Chiral orbital current driven topological Hall effect in Mn3Si2Te6

Chiral orbital current (COC) plays a crucial role in governing the magnetization and transport behaviour in the layered ferrimagnetic nodal-line semiconductor Mn3Si2Te6. Here, we observe that the topological Hall effect (THE), typically attributed to Berry curvature from chiral spin textures, originates from COC, which produces an emergent magnetic field for conduction electrons due to its real-space orbital textures. We find that the THE signal strengthens as we move down from bulk to nanoflakes, but tends to disappear with increasing current, along with the disappearance of the COC state. We also demonstrate a strong correlation between the colossal magnetoresistance (CMR) and the observed THE, suggesting that large Berry curvature and topological transport can arise purely from orbital degrees of freedom, providing a new platform for engineering dissipationless transport in 2D magnets.

💡 Research Summary

In this work the authors investigate the layered ferrimagnetic nodal‑line semiconductor Mn₃Si₂Te₆ (MST) and demonstrate that its topological Hall effect (THE) originates from chiral orbital currents (COC) rather than from conventional spin‑chirality mechanisms. High‑quality single crystals were grown by chemical vapor transport and characterized by X‑ray diffraction, energy‑dispersive spectroscopy, magnetization, and transport measurements. Magnetization data confirm that the a‑b plane is the easy plane (saturation ≈ 1.5 µB per Mn) while the c‑axis is hard, with a Curie temperature near 78 K. Electrical resistivity shows semiconducting behavior, and a colossal magnetoresistance (CMR) appears when the magnetic field is applied along the c‑axis.

Hall measurements at 5 K reveal a sharp low‑field peak superimposed on the ordinary Hall linear background and the anomalous Hall contribution that scales with the magnetization. By fitting the high‑field linear region to extract the ordinary Hall coefficient (R₀) and subtracting the anomalous term (R_S M_s) obtained from magnetization, the residual Hall signal is isolated as a topological Hall component (ρ_THE). This peak persists up to ~70 K in bulk crystals but only up to ~30 K in nanoflake devices, indicating a strong thickness dependence.

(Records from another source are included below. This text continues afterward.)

V<sub>14</sub>AuAl (P4/mmm) by ML-r2SCAN → lowest Drude plasma frequency 3.26 eV
NiRh4Pd (P4/mmm) by ML-r2SCAN → lowest Drude plasma frequency 5.62 eV
Sc<sub>8</sub>Ge<sub>3</sub>Te<sub>4</sub>Se (R-3m) by ML-r2SCAN+rVV10 → lowest Drude plasma frequency 2.84 eV
Ac4Si7 (P6/mmm) by ML-r2SCAN → lowest Drude plasma frequency 2.74 eV
Pd14MgO (Amm2) by ML-r2SCAN → lowest Drude plasma frequency 2.80 eV
CeSiB<sub>2</sub>Ir<sub>6</sub>Ru (Cmc2<sub>1</sub>) by ML-r2SCAN → lowest Drude plasma frequency 1.67 eV
AlGaRu<sub>3</sub>Rh<sub>3</sub> (Pmmm) by ML-r2SCAN → lowest Drude plasma frequency 3.15 eV
Sc<sub>2</sub>Ti<sub>6</sub>AlO<sub>4</sub> (P6<sub>3</sub>/mmc) by ML-r2SCAN → lowest Drude plasma frequency 1.42 eV
Pt<sub>8</sub>Ta (I4/mmm) by ML-r2SCAN → lowest Drude plasma frequency 5.68 eV
La<sub>3</sub>Ce<sub>4</sub>SbN<sub>5</sub> (P6mm) by ML-r2SCAN+rVV10 → lowest Drude plasma frequency 0.81 eV
Fe<sub>3</sub>Rh<sub>3</sub>Pt<sub>2</sub> (P4/mmm) by ML-r2SCAN → lowest Drude plasma frequency 3.76 eV
Cu<sub>3</sub>WCo<sub>4</sub> (P4/mmm) by ML-r2SCAN → lowest Drude plasma frequency 2.14 eV
ZrScCu<sub>10</sub>Pd<sub>12</sub> (Cmmm) by ML-r2SCAN → lowest Drude plasma frequency 3.81 eV
La<sub>2</sub>Ni<sub>2</sub>AsP (P-6m2) by ML-r2SCAN → lowest Drude plasma frequency 1.34 eV
La<sub>3</sub>Pt<sub>8</sub>Mg (R3m) by ML-r2SCAN → lowest Drude plasma frequency 2.97 eV
Sc<sub>3</sub>ZnGa (Cmcm) by ML-r2SCAN → lowest Drude plasma frequency 1.78 eV
CaPdGa<sub>11</sub> (C2/m) by ML-r2SCAN → lowest Drude plasma frequency 5.02 eV
W<sub>8</sub>ZnGe<sub>2</sub> (Immm) by ML-r2SCAN → lowest Drude plasma frequency 3.06 eV
LaAu<sub>3</sub>PtB (P6/mmm) by ML-r2SCAN → lowest Drude plasma frequency 4.02 eV
Ta<sub>14</sub>CuS<sub>2</sub> (R-3) by ML-r2SCAN → lowest Drude plasma frequency 1.93 eV
LaPd<sub>4</sub>Ag<sub>2</sub> (I4/mmm) by ML-r2SCAN → lowest Drude plasma frequency 3.67 eV
Sr<sub>2</sub>La<sub>3</sub>Zr<sub>3</sub>Au<sub>4</sub> (F222) by ML-r2SCAN → lowest Drude plasma frequency 1.48 eV
GaV<sub>2</sub>Ir<sub>2</sub> (I-4m2) by ML-r2SCAN → lowest Drude plasma frequency 1.99 eV
Zr6Ti2Re (R-3) by ML-r2SCAN → lowest Drude plasma frequency 2.03 eV
Fe<sub>3</sub>Ni<sub>6</sub>Ga (P2<sub>1</sub>/m) by ML-r2SCAN → lowest Drude plasma frequency 4.51 eV
NiIr<sub>3</sub> (P-6m2) by ML-r2SCAN → lowest Drude plasma frequency 5.56 eV
LaPd<sub>3</sub>Ga<sub>2</sub> (P6/mmm) by ML-r2SCAN → lowest Drude plasma frequency 3.31 eV
LaNa<sub>2</sub>MgPd (P4/mmm) by ML-r2SCAN → lowest Drude plasma frequency 3.12 eV
Ba5Hf2Al2In4Sn5 (P21/m) by ML-r2SCAN → lowest Drude plasma frequency 0.84 eV
Mg<sub>2</sub>HfGa<sub>3</sub>N<sub>6</sub> (C2/m) by ML-r2SCAN → lowest Drude plasma frequency 1.52 eV
TiCoCu<sub>3</sub> (Cmcm) by ML-r2SCAN → lowest Drude plasma frequency 2.07 eV
CaBa3Y2 (Pmc21) by ML-r2SCAN → lowest Drude plasma frequency 1.00 eV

Properties predicted by machine learning for real and hypothetical materials (not calculations):

## hexagonal LaPdAl9 (P63/mmc, hexagonal)
ML-r2SCAN results
daylight through a 10 nm film: 13 %

## tetragonal PbLaCo2O5 (P4/mmm, tetragonal)
ML-r2SCAN+U results
Poisson ratio: 0.32

## orthorhombic Ti2Rh3Pt3 (Pmmm, orthorhombic)
ML-r2SCAN results
sunlight absorbed by an opaque piece: 36 %

## cubic CrAuAl2 (Fm-3m, cubic)
ML-r2SCAN results
absorption of a small sphere in water (400 to 700 nm): 13 μm²/μm³

## monoclinic La4Zn3Ru3Rh4 (C2/m, monoclinic)
ML-r2SCAN results
states at the Fermi level: 0.55 per eV per atom

## rhombohedral Rb4PbCl6 (R-3c, rhombohedral)
ML-HSE06 results
predicted least direct gap: 5.3 eV

## Ta17SbN30 (Amm2)
ML-r2SCAN results
volume: 13 Å³ per atom

## amorphous SiMgOxNy (Si:Mg = 85:15, O:N = 78:22)
ML-r2SCAN with HSE06's shift results
remark: a learned potential made the glass; this method failed a lab check
refractive index at 633 nm: 1.62

## trigonal BaZnSnF6 (P3, trigonal)
ML-r2SCAN results
predicted gap slope with log volume: 0.9 eV

## orthorhombic NbZn3NiPt2Au (Amm2, orthorhombic)
ML-r2SCAN results
reflectance (550 nm): 59 %

## tetragonal CuZr2S4 (P4/nmm, tetragonal)
ML-HSE06 results
predicted band gap with spin-orbit coupling: 0.0 eV

## orthorhombic Y5ScRh6 (Cmmm, orthorhombic)
ML-r2SCAN results
volume: 19 Å³ per atom

## RbInTeOF4 (P21)
ML-r2SCAN results
largest longitudinal g: 170 mV m/N

## BiIrS4 (P1)
ML-HSE06 results
predicted least direct gap: 1.6 eV

## monoclinic MnSb2O6 (C2/m, monoclinic)
ML-r2SCAN+U results
net magnetic moment: 0.00 μB per atom

## cubic AlNi4Sb (F-43m, cubic)
ML-r2SCAN results
magnon bandwidth: 108 meV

A key observation is the pronounced current‑density dependence of the THE. When the current density is increased from ~5 A cm⁻² to >10⁶ A cm⁻², the amplitude of ρ_THE diminishes dramatically and eventually vanishes. The critical current density for disappearance is much lower in nanoflakes, reflecting the fragility of the COC state in reduced dimensions. This behavior mirrors the known suppression of the COC with increasing current reported in earlier studies, where the orbital current flowing along Te edges generates an orbital moment M_COC and a real‑space emergent magnetic field B_c directed along the c‑axis. B_c adds to the external field and contributes to the Hall voltage, while M_COC couples to the Mn spins via spin‑orbit interaction, giving rise to the observed CMR.

To establish a direct link between THE and CMR, the authors compute the magnetoresistance percentage (MR %) and the relative topological Hall conductivity (σ_THE/σ_xy)_max as functions of temperature and current. Both quantities display nearly identical temperature and current dependence in bulk and nanoflake samples: they decrease as temperature rises (due to enhanced spin‑disorder scattering) and as current increases (because the COC is weakened). The simultaneous disappearance of CMR and THE at the same temperature/current thresholds strongly supports a common orbital origin.

Theoretical considerations suggest that each COC loop carries a topological orbital moment (TOM) that interacts with neighboring loops (chiral‑chiral interaction) and with the local Mn spins (spin‑chiral interaction). These interactions generate a finite scalar spin chirality without requiring Dzyaloshinskii‑Moriya interaction or non‑centrosymmetric crystal symmetry. Consequently, the emergent Berry curvature responsible for THE is rooted in the orbital texture rather than in a skyrmion‑like spin texture.

Overall, the study provides compelling experimental evidence that chiral orbital currents can generate an emergent magnetic field and associated Berry curvature, leading to a topological Hall response. The findings broaden the paradigm of topological transport: while most reported THEs rely on spin‑driven chiral textures, here the orbital degree of freedom alone suffices. This opens new avenues for engineering dissipationless transport in two‑dimensional magnets by manipulating orbital currents through thickness control, current biasing, or interface engineering, potentially enabling low‑power spintronic devices that exploit orbital topology.